Hi

That makes sense but shows that we are just shifting the problem.

I see a requirement for
- regular base releases (yearly)
- maintenance releases (four monthly)
- responsive releases (four monthly)

Recognising that maintenance releases were being abused to provide responsive releases is probably good, but waving goodbye to maintenance releases is bad.

IMHO we need all three and so long as we try to make do with two we will be in trouble with some user community. It seems wrong that because some projects have abused the principles of maintenance, users of other projects that have observed maintenance discipline suffer.

    Regards

        Ed Willink

On 24/09/2015 15:35, Ian Bull wrote:
Ed,

The reason for the change from Mars SR1 to Mars 1 is because this is how we've been doing it for years. Many people (EGit / JGit, Mylyn, CDT -- to name a few) had been putting minor releases in the release train during the SRs. I ran some numbers last year, and > 1000 Installable Units had incremented their minor version number between SR0 and SR2. This means, assuming people are following the version guidelines, that up to 1,000 bundles had already been adding new API between SR0 and SR2.

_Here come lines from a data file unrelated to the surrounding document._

# ML estimates for real and hypothetical materials (not simulated directly)

| Formula | Theory | Remark | Static dielectric constant ε0 |
|---|---|---|---|
| amorphous Si59Hf30Ba11 oxynitride with 46% N | ML-DFT (r2SCAN) | a learned potential made the glass | 11.6 |
| amorphous Al65Hf27La8 oxide | ML-DFT (r2SCAN) | a learned potential made the glass | 12.9 |
| melt-quenched amorphous Te₂₂.₇Si₈.₇Ti₂O₆₆.₇ | ML-DFT (r2SCAN) | a learned potential made the glass | 15.6 |
| melt-quenched amorphous In₁₈Ga₁₄.₈Sc₇.₂O₆₀ | ML-DFT (r2SCAN) | a learned potential made the glass | 15.0 |
| melt-quenched amorphous Hf₂₂.₆Si₈.₄Sc₂.₇O₆₆.₂ | ML-DFT (r2SCAN) | a learned potential made the glass | 14.1 |
| amorphous Pt61Al30Ti9 oxide | ML-DFT (r2SCAN) | a learned potential made the glass | 12.5 |
| amorphous Ti42Si30P28 oxide | ML-DFT (r2SCAN) | a learned potential made the glass | 8.8 |
| melt-quenched amorphous Si₂₂K₁₀Ca₉.₅O₅₈.₅ | ML-DFT (r2SCAN) | a learned potential made the glass | 7.14 |
| melt-quenched amorphous Si₂₀.₂Ga₇.₄B₅Zr₂.₈O₆₄.₆ | ML-DFT (r2SCAN) | a learned potential made the glass | 5.38 |
| melt-quenched amorphous B₂₂La₁₈O₆₀ | ML-DFT (r2SCAN) | a learned potential made the glass | 14.0 |
| amorphous Hf75Al13Mg12 oxide | ML-DFT (r2SCAN) | a learned potential made the glass | 17.3 |
| amorphous La58Hf42 oxynitride with 28% N | ML-DFT (r2SCAN) | a learned potential made the glass | 24.6 |
| melt-quenched amorphous Si–Al–Ti–O–N (19.2 at.% Si, 9.4 at.% Al, 9 at.% Ti, 45.5 at.% O and 16.8 at.% N) | ML-DFT (r2SCAN) | a learned potential made the glass | 9.4 |
| melt-quenched amorphous Si–Mg–O–N (32.8 at.% Si, 12.1 at.% Mg, 9.4 at.% O and 45.7 at.% N) | ML-DFT (r2SCAN) | a learned potential made the glass | 9.3 |
| amorphous Mg88Lu12 oxide | ML-DFT (r2SCAN) | a learned potential made the glass | 10.9 |
| melt-quenched amorphous Al₁₇Sn₁₂.₇Zr₆.₅O₆₃.₈ | ML-DFT (r2SCAN) | a learned potential made the glass | 13.3 |
| melt-quenched amorphous BSe (atomic ratio B:Se = 41:59) | ML-DFT (r2SCAN) | a learned potential made the glass | 7.43 |
| amorphous Si61Ca39 oxynitride with 19% N | ML-DFT (r2SCAN) | a learned potential made the glass | 8.8 |
| melt-quenched amorphous ScCNH (atomic ratio Sc:C:N:H = 73:14:6:7, ρ = 2.523 g/cm³) | ML-DFT (r2SCAN) | a learned potential made the glass | 16.4 |
| melt-quenched amorphous Hf–Zr–O–N (24 at.% Hf, 14.1 at.% Zr, 33.4 at.% O and 28.5 at.% N) | ML-DFT (r2SCAN) | a learned potential made the glass | 26.6 |
| melt-quenched amorphous Hf–Si–Sc–O–N (21.1 at.% Hf, 9.3 at.% Si, 5.4 at.% Sc, 54.5 at.% O and 9.6 at.% N) | ML-DFT (r2SCAN) | a learned potential made the glass | 15.7 |
| melt-quenched amorphous WGeTeSe (atomic ratio W:Ge:Te:Se = 54:18:9:19) | ML-DFT (r2SCAN) | a learned potential made the glass | 17.7 |
| melt-quenched amorphous ZrAsSe (atomic ratio Zr:As:Se = 37:19:44) | ML-DFT (r2SCAN) | a learned potential made the glass | 21.2 |
| amorphous Zn59La41 oxynitride with 38% N | ML-DFT (r2SCAN) | a learned potential made the glass | 21.6 |
| melt-quenched amorphous B₁₈.₄Ti₁₀.₆Nb₆.₄O₆₄.₇ | ML-DFT (r2SCAN) | a learned potential made the glass | 11.8 |
| melt-quenched amorphous In₃₁.₂Ga₅.₆Al₃.₂O₆₀ | ML-DFT (r2SCAN) | a learned potential made the glass | 15.1 |
| melt-quenched amorphous InTe₆S₃ | ML-DFT (r2SCAN) | a learned potential made the glass | 29.1 |
| amorphous Zr58La26Si16 oxide | ML-DFT (r2SCAN) | a learned potential made the glass | 20.6 |
| melt-quenched amorphous Sc₂₄.₇Ta₈.₆Mg₄.₁O₆₂.₆ | ML-DFT (r2SCAN) | a learned potential made the glass | 20.2 |
| amorphous B56P24Al12Li8 oxide | ML-DFT (r2SCAN) | a learned potential made the glass | 4.28 |
| melt-quenched amorphous Zr₁₈.₇Si₁₄.₇O₆₆.₇ | ML-DFT (r2SCAN) | a learned potential made the glass | 12.2 |
| melt-quenched amorphous SbSeS (atomic ratio Sb:Se:S = 5:22:73) | ML-DFT (r2SCAN) | a learned potential made the glass | 6.12 |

Q: What does ML-r²SCAN give for orthorhombic La5Ga4Co12Si9Sn4 in Fmmm?
A: The reflectance (450 nm) is 44.7 %.

Q: What does ML-r²SCAN give for Ag3As in Pmmn?
A: The volume is 17.9 Å³ per atom.

Task: estimate the ML-r²SCAN+rVV10 result for orthorhombic H14S17N2O4 in Pbcn.
Answer: hole density of states mass 6.7 m_e

Task: estimate the ML-r²SCAN+rVV10 shifted to the HSE06 gap result for rhombohedral In2RaS2 in R-3m.
Answer: refractive index at 589 nm 3.23

Task: estimate the ML-r²SCAN result for monoclinic Ag2Au5Fe3 in C2/c.
Answer: states at Fermi level with spin-orbit coupling 0.440 per eV per atom

Task: estimate the ML-r²SCAN result for orthorhombic Nb7Co7Ni7BIr7Pd9 in Pmn21.
Answer: volume 13.4 Å³ per atom

Task: estimate the ML-r²SCAN result for monoclinic ordered CoIn0.5Ga0.5 in Cm.
Answer: plasmonic quality −ε1/ε2 at 633 nm 0.09

Q: What does ML-r²SCAN give for tetragonal Hg2YO3F in P4/nmm?
A: The estimated least direct gap with spin-orbit coupling is 1.40 eV.

Task: estimate the ML-r²SCAN result for monoclinic Th2NpN2Se2 in C2/m.
Answer: net moment 0.001 μB per atom

Q: What does ML-r²SCAN+U give for monoclinic CsCrAs2O7 in P2/c?
A: The distance to the next valence band of its spin is 0.001 eV.

Task: estimate the ML-r²SCAN result for trigonal LaY2Ta4As2 in P-3.
Answer: sunlight absorbed by an opaque piece 46.8 %

Task: estimate the ML-r²SCAN + SOC result for cubic BaSrScTaO6 in Fm-3m.
Answer: conduction spin splitting coefficient α 0.0000 eV Å

Q: What does ML-r²SCAN give for orthorhombic Ta4Nb4ZnC7 in Imm2?
A: The interband ε2 (0.5 eV) is 59.

Task: estimate the ML-r²SCAN result for triclinic La2MoGa2O9 in P-1.
Answer: gap slope with pressure -17 meV/GPa

Q: What does ML-r²SCAN+rVV10 and PBEsol+U give for triclinic Cs18CrSb3Te6F3 in P-1?
A: The refractive index is 2.27.

Q: What does ML-r²SCAN give for Ba12Ti2In9NiPt9 in Pmc21?
A: The resistivity times mean free path along worst axis is 114 ×10⁻¹⁶ Ω m².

Properties predicted by machine learning for real and hypothetical materials (not first-principles results):

NaZr₂N₃ (P6̄m2, No. 187) | ML-r2SCAN | E_form: -1.54 eV per atom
ML estimates for real and hypothetical materials

## BaZnCu2O4 (space group Amm2)
ML-r2SCAN and HSE06 results
static dielectric constant: 10.9

## IrSr3KO6 (space group R-3c)
ML-DFT-r2SCAN results
static dielectric constant: 13.8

Estimates from a network trained on simulations for real and hypothetical materials:

Task: estimate the ML-r²SCAN+rVV10 result for melt-quenched amorphous Si-B-O-N (cation ratio Si:B = 79:21, N/(N+O) = 0.23) (remark: a learned potential made the glass).
Answer: Young modulus 85 GPa

Q: What does ML-r2SCAN give for La6In2ON in Fm-3m?
A: The α_V/3 at 300 K is 9.9 10⁻⁶/K.

Q: What does ML-r2SCAN give for monoclinic Ni2MgSc8 in C2/m?
A: The enthalpy of formation is -0.12 eV/atom.

Q: What does ML-r2SCAN give for NbPt2 on AlSb(110)?
A: The interfacial energy γ is 0.18 J/m^2.

Task: estimate the ML-r2SCAN result for Si as a dilute alloying solute in bcc aluminium.
Answer: heat of solution ΔH_sol from the pure element 0.73 eV

Q: What does ML-r2SCAN give for Na3Mg2F7 in I4/mmm?
A: The hole mass is 6.2 mₑ.

Q: What does ML-r²SCAN+rVV10 give for amorphous Si48C47N5 at 2.555 g/cm³ (remark: a learned potential made the glass)?
A: The E_form is 0.17 eV/atom.

Task: estimate the ML-r²SCAN+rVV10 result for Cu2ZnGeSe4 (001) [I-42m] with a LaH2 (110) [Fm-3m] overlayer (remark: this method failed a lab check).
Answer: work of separation 1.86 J/m^2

Approximate values from a learned model for possibly hypothetical materials (not calculations):

Sb3In on amorphous HfO2 by ML-r2SCAN (remark: a learned potential made the glass) → unrelaxed interfacial separation energy per unit area 0.5 J/m^2
Ba2Ca2ZnCdO6 in P2/c by ML-r2SCAN → heat of formation -2.5 eV atom⁻¹
Ba₈Ca₁₈CdO₂₇ in R3̄m by ML-r2SCAN → high-frequency dielectric constant ε∞ (r2SCAN) 3.7
Al in P63/mmc, dilute Ti solute by ML-r2SCAN → enthalpy of solution from the pure element -1.1 eV
CoAl (110) in contact with Ga₂O₃ (011̄2) (corundum type) by ML-r2SCAN+rVV10 (remark: this method failed a lab check) → work of separation 1.9 J/m^2
FeNb₂OSn₂ in I4̄2d by ML-r2SCAN → low-frequency dielectric constant 43
amorphous Sb69Al31 oxynitride with 29% N by an ML model of a learned potential → ρ 4.7 g/cm3
RhSn₂Y₂(101̄2) surface in P6₃/mmc by ML-r2SCAN → specific surface energy 1.1 J/m^2
AlAsSb (Sb content 12.5%)/Zn₀.₈₁₂₅Cd₀.₁₈₇₅S₀.₅₆₂₅Se₀.₄₃₇₅ heterojunction grown on GaAs(001) by ML-HSE06 with spin–orbit coupling (remark: this method failed a lab check) → conduction band lineup (Zn₀.₈₁₂₅Cd₀.₁₈₇₅S₀.₅₆₂₅Se₀.₄₃₇₅ measured from AlAs₀.₈₇₅Sb₀.₁₂₅) -0.2 eV
amorphous SiO₂/HfO₂ stack with an oxide layer whose cations are 75% actinium and 25% ytterbium by ML-r2SCAN (remark: a learned potential made the glass; this method failed a lab check; the HfO2 is largely crystalline) → Vt shift -0.54 V
O₇PbTi₃ in P2₁/m by ML-r2SCANh (remark: without LO-TO splitting) → maximum zone-center phonon frequency (no LO-TO splitting) 853 1/cm
Ni (111) in contact with rock salt-structured KCl (001) by ML-r2SCAN+rVV10 (remark: this method failed a lab check) → work of separation 0.5 J/m^2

Changing the name of the train just means we are acknowledging what was already happening.

Cheers,
Ian

On Wed, Sep 23, 2015 at 11:21 PM, Ed Willink <[email protected] <mailto:[email protected]>> wrote:

    HI

    Surely this is the inevitable consequence of Mars.1 rather than
    Mars SR1?

    SR1 required each component to be a safe upgrade so that exact
    release timing was irrelevant.

    Mars.1 is a new release so users must get to see the co-ordinated
    new release in one go rather than incrementally. If A.1 pulls in
    B.1, but C uses B, users of C are in a mess until they get C.1.

        Regards

            Ed Willink



    On 24/09/2015 05:26, Gunnar Wagenknecht wrote:

        David,

            Am 23.09.2015 um 23:37 schrieb David M Williams
            <[email protected]
            <mailto:[email protected]>>:
            If not obvious, this means all participants in
            "coordinated release train" should not make your releases
            visible on 9/25, but wait until 10/2 10 AM to make them
            visible, and announce your official releases.

        This seem unnecessarily restrictive. I don't bother with the
        announcement part. However, I don't recall there is something
        in the process that requires project to wait publishing the
        release bits. Not making them visible could have a huge effect
        on a project's adopter community.